═══ EXTRACTED TEXT

VAEs on sparse data

  • The following notebook provides an example of how to load a dataset, setup parameters for it, create the model and train it for a few epochs.
  • In the notebook, we will use with the RCV1 dataset (assuming it has been setup previously). For details on how to set it up, run python rcv2.py in the optvaedatasets folder

In [1]:
import sys,os,glob
from collections import OrderedDict
import numpy as np
from utils.misc import readPickle, createIfAbsent
sys.path.append('../')
from optvaedatasets.load import loadDataset as loadDataset_OVAE
from sklearn.feature_extraction.text import TfidfTransformer

Model Parameters

  • The model parameters have been saved here, we'll load them and look at them
  • These are what the model will be built based on

In [2]:
default_params = readPickle('../optvaeutils/default_settings.pkl')[0]
for k in default_params:
    print '(',k,default_params[k],')',
print


Read  1  objects
( q_dim_hidden 400 ) ( grad_noise 0.0 ) ( opt_type none ) ( dataset binarized_mnist ) ( epochs 500 ) ( seed 1 ) ( n_steps 200 ) ( q_layers 2 ) ( init_weight 0.1 ) ( reg_spec _ ) ( reg_value 0.01 ) ( input_type normalize ) ( p_dim_hidden 400 ) ( reloadFile ./NOSUCHFILE ) ( dim_stochastic 100 ) ( lr 0.0008 ) ( p_layers 2 ) ( init_scheme uniform ) ( input_dropout 0.0001 ) ( reg_type l2 ) ( optimizer adam ) ( batch_size 500 ) ( opt_method adam ) ( savedir ./chkpt ) ( param_lr 0.01 ) ( likelihood mult ) ( savefreq 5 ) ( paramFile ./NOSUCHFILE ) ( emission_type mlp ) ( nonlinearity relu ) ( anneal_rate 0 ) ( unique_id VAE_lr-8_0e-04-ph-400-qh-400-ds-100-pl-2-ql-2-nl-relu-bs-500-ep-500-plr-1_0e-02-ar-0-otype-none-ns-200-etype-mlp-ll-mult-itype-normalizel20_01_-uid ) ( leaky_param 0.0 )

For the moment, we will leave everything as is. Some worthwhile parameters to note:

  • n_steps: Number of steps of optimizing $\psi(x)$, the local variational parameters as output by the inference network. We'll set this to 10 below for the moment.
  • dim_stochastic: Number of latent dimensions.

In [3]:
default_params['opt_type'] = 'finopt' #set to finopt to optimize var. params, none otherwise
default_params['n_steps'] = 5
#temporary directory where checkpoints are saved
default_params['savedir'] = './tmp'

Load dataset

  • Lets load the RCV1(v2) dataset and visualize how the dataset <dict> is structured
  • We'll need to append some parameters from the dataset into the default parameters dict that we will use to create the model
  • Also, compute the idf vectors for the entire dataset (the term frequencies will be multiplied dynamically) inside the model

In [4]:
dset = loadDataset_OVAE('rcv2')

══════

TASK INSTRUCTIONS: Going by the notebook on VAEs on sparse data, mark each statement yes or no and quote exactly the words that decide it: (a) The idf vectors are to be computed for only part of the dataset. (b) The parameter dim_stochastic stands for the number of latent dimensions. (c) The directory './tmp' is a temporary one for saving checkpoints.

═══ RAW DATA

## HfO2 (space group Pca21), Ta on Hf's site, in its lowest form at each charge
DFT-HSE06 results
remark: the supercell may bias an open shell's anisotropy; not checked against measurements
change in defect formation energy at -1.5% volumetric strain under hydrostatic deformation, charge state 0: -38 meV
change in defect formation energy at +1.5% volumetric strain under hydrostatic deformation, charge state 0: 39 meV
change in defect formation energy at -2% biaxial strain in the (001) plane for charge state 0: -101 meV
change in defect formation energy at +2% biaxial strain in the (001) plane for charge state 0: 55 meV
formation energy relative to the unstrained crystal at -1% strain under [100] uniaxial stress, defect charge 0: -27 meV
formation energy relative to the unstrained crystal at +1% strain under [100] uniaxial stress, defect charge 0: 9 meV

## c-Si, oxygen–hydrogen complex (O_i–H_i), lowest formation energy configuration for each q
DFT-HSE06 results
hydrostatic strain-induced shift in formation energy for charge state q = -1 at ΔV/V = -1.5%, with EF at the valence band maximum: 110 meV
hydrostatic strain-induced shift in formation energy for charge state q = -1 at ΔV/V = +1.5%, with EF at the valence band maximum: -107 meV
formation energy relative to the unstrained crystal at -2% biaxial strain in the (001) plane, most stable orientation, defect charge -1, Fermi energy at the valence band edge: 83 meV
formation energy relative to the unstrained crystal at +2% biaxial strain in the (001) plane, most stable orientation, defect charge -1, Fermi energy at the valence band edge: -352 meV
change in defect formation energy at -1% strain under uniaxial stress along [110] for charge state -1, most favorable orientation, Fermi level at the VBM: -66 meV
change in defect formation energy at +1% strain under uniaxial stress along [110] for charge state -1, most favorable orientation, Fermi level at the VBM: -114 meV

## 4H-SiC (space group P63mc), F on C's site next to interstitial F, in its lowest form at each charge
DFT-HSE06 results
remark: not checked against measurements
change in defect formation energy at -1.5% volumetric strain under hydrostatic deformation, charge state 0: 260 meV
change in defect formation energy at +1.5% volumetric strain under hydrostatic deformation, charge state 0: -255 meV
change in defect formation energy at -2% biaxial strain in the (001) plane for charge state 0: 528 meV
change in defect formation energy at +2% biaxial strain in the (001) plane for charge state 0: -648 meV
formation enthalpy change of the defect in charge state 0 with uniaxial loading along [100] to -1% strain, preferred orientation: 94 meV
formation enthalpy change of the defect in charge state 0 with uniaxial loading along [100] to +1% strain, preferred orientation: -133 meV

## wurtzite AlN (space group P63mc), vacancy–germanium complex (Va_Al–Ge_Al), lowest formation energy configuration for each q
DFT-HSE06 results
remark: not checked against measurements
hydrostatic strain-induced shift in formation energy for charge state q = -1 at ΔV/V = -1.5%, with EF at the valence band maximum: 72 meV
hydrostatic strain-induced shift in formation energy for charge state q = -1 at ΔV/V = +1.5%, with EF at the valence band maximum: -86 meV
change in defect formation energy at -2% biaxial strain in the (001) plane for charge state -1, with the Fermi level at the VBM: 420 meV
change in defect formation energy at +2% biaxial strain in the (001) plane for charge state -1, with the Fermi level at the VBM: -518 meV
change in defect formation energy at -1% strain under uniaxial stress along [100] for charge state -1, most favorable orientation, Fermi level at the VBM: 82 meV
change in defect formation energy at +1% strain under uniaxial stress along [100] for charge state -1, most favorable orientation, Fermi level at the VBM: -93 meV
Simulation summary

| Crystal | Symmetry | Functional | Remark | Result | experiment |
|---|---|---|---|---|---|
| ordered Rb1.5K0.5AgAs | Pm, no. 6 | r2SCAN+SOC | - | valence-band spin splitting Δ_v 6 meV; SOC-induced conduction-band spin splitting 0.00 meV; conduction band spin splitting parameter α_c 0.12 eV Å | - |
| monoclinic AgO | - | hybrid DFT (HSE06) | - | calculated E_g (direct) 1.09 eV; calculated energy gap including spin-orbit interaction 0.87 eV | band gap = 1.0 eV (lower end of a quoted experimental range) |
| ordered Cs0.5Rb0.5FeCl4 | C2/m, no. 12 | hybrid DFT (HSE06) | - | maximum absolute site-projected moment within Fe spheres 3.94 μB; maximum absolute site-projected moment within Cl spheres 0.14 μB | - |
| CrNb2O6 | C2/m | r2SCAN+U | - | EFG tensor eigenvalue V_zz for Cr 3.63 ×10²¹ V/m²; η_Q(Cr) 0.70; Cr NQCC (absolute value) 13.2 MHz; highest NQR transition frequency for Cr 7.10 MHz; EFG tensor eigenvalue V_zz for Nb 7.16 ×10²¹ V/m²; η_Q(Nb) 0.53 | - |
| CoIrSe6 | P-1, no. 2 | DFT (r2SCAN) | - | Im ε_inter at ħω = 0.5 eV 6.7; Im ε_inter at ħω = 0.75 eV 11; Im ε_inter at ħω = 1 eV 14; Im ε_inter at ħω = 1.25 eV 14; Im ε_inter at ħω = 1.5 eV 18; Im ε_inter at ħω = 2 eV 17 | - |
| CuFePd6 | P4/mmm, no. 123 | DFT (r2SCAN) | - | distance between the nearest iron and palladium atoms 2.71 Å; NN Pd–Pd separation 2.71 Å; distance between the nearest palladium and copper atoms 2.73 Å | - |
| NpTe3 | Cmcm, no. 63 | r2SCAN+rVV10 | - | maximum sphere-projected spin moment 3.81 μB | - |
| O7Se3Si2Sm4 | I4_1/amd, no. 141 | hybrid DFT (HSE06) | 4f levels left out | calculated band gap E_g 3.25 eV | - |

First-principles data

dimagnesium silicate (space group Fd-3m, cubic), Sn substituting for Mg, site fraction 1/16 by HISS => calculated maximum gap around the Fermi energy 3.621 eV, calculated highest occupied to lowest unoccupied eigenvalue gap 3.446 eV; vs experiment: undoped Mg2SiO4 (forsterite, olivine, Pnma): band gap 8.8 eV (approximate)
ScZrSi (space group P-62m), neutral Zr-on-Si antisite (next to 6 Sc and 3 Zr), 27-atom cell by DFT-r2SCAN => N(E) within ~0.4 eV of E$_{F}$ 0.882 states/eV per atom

══════

PROBLEM SOLUTION:
(a) No: "compute the idf vectors for the entire dataset"
(b) Yes: "dim_stochastic: Number of latent dimensions."
(c) Yes: "#temporary directory where checkpoints are saved" and "default_params['savedir'] = './tmp'"